• WHAT YOU WILL DO: Please keep to the lines below from the one with "- Pt2Mo-type VNi2" through the one with "- Sr2Mg2Pd2SnGe3 (C2, no.", and restate them word for word, ends included.

(Collected data)
**********

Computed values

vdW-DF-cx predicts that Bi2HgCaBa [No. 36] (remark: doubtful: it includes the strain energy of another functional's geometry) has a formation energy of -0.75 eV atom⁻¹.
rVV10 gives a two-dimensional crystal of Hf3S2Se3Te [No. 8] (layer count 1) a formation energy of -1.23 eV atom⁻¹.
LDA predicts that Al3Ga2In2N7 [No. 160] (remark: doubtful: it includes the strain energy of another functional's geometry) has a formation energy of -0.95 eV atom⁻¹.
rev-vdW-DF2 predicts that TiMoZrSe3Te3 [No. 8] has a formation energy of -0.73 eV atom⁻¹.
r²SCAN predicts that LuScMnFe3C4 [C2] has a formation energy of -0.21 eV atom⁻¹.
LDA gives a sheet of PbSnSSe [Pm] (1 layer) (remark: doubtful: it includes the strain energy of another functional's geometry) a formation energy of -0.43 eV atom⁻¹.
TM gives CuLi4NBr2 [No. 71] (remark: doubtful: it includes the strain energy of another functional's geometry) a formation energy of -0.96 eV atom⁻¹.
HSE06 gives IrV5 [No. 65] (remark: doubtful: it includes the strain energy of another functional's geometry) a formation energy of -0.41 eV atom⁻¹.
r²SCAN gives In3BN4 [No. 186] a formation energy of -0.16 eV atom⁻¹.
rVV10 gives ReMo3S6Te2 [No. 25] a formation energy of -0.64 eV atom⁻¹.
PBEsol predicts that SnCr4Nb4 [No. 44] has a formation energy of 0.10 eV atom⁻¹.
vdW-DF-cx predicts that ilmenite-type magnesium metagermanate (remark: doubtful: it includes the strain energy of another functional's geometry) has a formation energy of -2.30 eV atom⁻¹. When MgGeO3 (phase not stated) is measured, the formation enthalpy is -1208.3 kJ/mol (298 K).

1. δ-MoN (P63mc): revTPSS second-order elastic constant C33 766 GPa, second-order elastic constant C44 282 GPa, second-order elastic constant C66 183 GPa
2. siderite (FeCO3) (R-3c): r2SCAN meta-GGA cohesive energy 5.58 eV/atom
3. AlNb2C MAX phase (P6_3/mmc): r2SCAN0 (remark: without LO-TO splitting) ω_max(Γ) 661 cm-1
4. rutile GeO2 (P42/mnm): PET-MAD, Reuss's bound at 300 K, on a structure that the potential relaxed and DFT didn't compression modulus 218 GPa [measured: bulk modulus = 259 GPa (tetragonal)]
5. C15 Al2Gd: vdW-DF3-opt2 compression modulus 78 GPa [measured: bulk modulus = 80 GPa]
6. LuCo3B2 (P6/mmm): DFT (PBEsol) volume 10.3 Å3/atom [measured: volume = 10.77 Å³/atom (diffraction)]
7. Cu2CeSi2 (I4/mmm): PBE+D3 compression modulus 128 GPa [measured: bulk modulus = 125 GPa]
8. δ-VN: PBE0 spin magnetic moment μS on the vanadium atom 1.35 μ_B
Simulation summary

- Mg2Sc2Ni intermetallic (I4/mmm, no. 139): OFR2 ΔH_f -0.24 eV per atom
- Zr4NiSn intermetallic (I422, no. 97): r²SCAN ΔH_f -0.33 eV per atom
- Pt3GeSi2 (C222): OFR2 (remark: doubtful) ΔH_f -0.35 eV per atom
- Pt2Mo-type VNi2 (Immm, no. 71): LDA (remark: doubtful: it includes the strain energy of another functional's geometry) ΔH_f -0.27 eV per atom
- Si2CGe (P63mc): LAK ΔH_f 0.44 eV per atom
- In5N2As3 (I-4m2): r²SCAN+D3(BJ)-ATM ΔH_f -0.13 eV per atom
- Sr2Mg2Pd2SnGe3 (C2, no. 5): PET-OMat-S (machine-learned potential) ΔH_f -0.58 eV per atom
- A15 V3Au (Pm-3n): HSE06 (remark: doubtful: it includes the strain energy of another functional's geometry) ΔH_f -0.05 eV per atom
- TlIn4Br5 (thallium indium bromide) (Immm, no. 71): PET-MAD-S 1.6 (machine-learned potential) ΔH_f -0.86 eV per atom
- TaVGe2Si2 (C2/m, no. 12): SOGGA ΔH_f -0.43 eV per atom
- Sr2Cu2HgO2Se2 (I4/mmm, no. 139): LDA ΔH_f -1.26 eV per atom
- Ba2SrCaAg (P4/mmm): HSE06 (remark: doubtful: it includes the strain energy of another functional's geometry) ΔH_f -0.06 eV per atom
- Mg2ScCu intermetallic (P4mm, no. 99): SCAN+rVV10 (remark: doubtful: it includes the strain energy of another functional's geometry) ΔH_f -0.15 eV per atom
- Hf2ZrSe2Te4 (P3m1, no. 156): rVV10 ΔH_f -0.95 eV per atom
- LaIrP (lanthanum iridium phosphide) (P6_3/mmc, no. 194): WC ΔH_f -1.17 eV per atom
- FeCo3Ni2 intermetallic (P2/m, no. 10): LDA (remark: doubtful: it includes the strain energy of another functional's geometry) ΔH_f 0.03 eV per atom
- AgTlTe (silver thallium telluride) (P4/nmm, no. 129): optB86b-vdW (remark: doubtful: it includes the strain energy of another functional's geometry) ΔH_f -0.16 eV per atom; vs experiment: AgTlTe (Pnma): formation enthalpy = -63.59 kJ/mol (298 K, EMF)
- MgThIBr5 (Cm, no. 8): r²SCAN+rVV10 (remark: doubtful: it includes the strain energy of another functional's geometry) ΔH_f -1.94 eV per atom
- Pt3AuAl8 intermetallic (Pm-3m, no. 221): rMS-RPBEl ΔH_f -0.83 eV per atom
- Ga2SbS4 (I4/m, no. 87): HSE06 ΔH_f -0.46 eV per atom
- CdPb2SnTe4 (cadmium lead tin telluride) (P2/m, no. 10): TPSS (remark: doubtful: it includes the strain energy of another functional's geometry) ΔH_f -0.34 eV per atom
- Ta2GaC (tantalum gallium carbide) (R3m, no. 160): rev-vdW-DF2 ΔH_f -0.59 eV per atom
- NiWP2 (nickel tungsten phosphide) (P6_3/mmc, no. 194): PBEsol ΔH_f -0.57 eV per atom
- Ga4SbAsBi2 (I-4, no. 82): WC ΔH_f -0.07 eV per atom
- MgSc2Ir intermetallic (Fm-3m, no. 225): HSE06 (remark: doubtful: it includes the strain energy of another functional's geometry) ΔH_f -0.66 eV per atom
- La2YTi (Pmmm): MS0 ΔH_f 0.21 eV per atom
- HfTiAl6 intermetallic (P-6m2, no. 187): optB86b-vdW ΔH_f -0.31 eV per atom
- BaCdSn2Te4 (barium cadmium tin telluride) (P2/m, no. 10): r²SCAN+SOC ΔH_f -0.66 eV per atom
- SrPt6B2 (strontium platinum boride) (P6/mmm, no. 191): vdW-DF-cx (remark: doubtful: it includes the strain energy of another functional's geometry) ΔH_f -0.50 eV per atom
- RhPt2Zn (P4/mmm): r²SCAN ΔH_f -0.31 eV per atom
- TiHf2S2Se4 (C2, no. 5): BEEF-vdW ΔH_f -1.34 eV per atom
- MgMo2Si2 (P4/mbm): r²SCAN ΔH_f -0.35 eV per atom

**********

• RESPONSE:
- Pt2Mo-type VNi2 (Immm, no. 71): LDA (remark: doubtful: it includes the strain energy of another functional's geometry) ΔH_f -0.27 eV per atom
- Si2CGe (P63mc): LAK ΔH_f 0.44 eV per atom
- In5N2As3 (I-4m2): r²SCAN+D3(BJ)-ATM ΔH_f -0.13 eV per atom
- Sr2Mg2Pd2SnGe3 (C2, no. 5): PET-OMat-S (machine-learned potential) ΔH_f -0.58 eV per atom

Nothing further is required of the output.